▶ [YOUR OBJECTIVE]: Would you please copy each line of the data in which the string "masses" occurs?

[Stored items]
First-principles data

At the DFT-HSE06 level, LuO$_3$Y (space group Pnma, #62) shows a calculated band gap of 6.11 eV.
According to HSE06+D3, Cl$_4$LiY (space group C2/m, #12) ([010] axis strained uniaxially by +2%) has a volume of 26.0 Å³ per atom.
According to DFT-r2SCAN, LuRhAu2 (space group P4/mmm) has a formation energy of -0.76 eV per atom.
According to DFT-PBEsol, In3Ge (space group I4/mmm) has a mean Fermi velocity of 10.83 10⁵ m/s, an elastic constant C11 of 38.27 GPa, an elastic constant C12 of 60.84 GPa, an elastic constant C13 of 55.39 GPa, an elastic constant C33 of 49.92 GPa and an elastic constant C44 of 11.46 GPa.
At the DFT-HSE06 level, CaSn$_2$Te$_3$ (space group P$\bar{3}$m1, #164) shows a lowest optical phonon at the zone centre (negative if imaginary) of 34.16 cm⁻¹.
According to DFT-HSE06, ordered AuGaSe$_{1.5}$Te$_{0.5}$ (space group C2, #5) has a volume of 26.0 Å³ per atom.
According to DFT-PBEsol, NaCa2TaO5 (space group Immm) has an electron effective mass of 1.57 electron masses.
At the MACE-MPA-0 (machine-learned potential) level, Mg$_3$Rh$_4$V (space group P4/mmm, #123) shows a shear modulus (Hill average) of 62.53 GPa, a Young's modulus (Hill average) of 162.5 GPa, an elastic constant C11 of 230.9 GPa, an elastic constant C12 of 79.15 GPa, an elastic constant C13 of 103.0 GPa and an elastic constant C33 of 184.6 GPa.
At the DFT (LDA) level, NiPt$_4$ (space group C2/m, #12) shows a density of states within about 0.4 eV of the Fermi level of 1.543 states/eV per atom, a spin polarisation near the Fermi level of -15.46 % and a largest spin moment on one atom of 0.609 μB.
Experimentally, CGaMn3 (Pm-3m) has a volume of 11.83 Å³/atom (diffraction). At the DFT-HSE06 level, CGaMn$_3$ (space group Pm$\bar{3}$m, #221) shows a volume of 14.3 Å³ per atom.
Measurements on Bi2Pt (Pa-3) find a volume of 25.08 Å³/atom (diffraction). According to PET-OMAD-S (machine-learned potential), Bi$_2$Pt (space group Fm$\bar{3}$m, #225) has a volume of 26.0 Å³ per atom.
At the rVV10 level, Br$_2$IIn (space group Cm, #8) shows a bulk modulus of 15 GPa.
According to DFT-HSE06, Al$_2$C$_2$Ca (space group P$\bar{3}$m1, #164) has a calculated smallest direct gap of 2.787 eV.
At the DFT-r2SCAN level, AsMg$_2$PSr (space group P$\bar{3}$m1, #164) (m/n superlattice, m = 2, n = 2) shows an electron effective mass of 0.41 electron masses.
According to DFT-HSE06, GeLi$_2$S$_2$Se$_2$Sr (space group C2, #5) has a formation energy of -1.32 eV per atom.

▶ [TASK SOLUTION]:
According to DFT-PBEsol, NaCa2TaO5 (space group Immm) has an electron effective mass of 1.57 electron masses.
At the DFT-r2SCAN level, AsMg$_2$PSr (space group P$\bar{3}$m1, #164) (m/n superlattice, m = 2, n = 2) shows an electron effective mass of 0.41 electron masses.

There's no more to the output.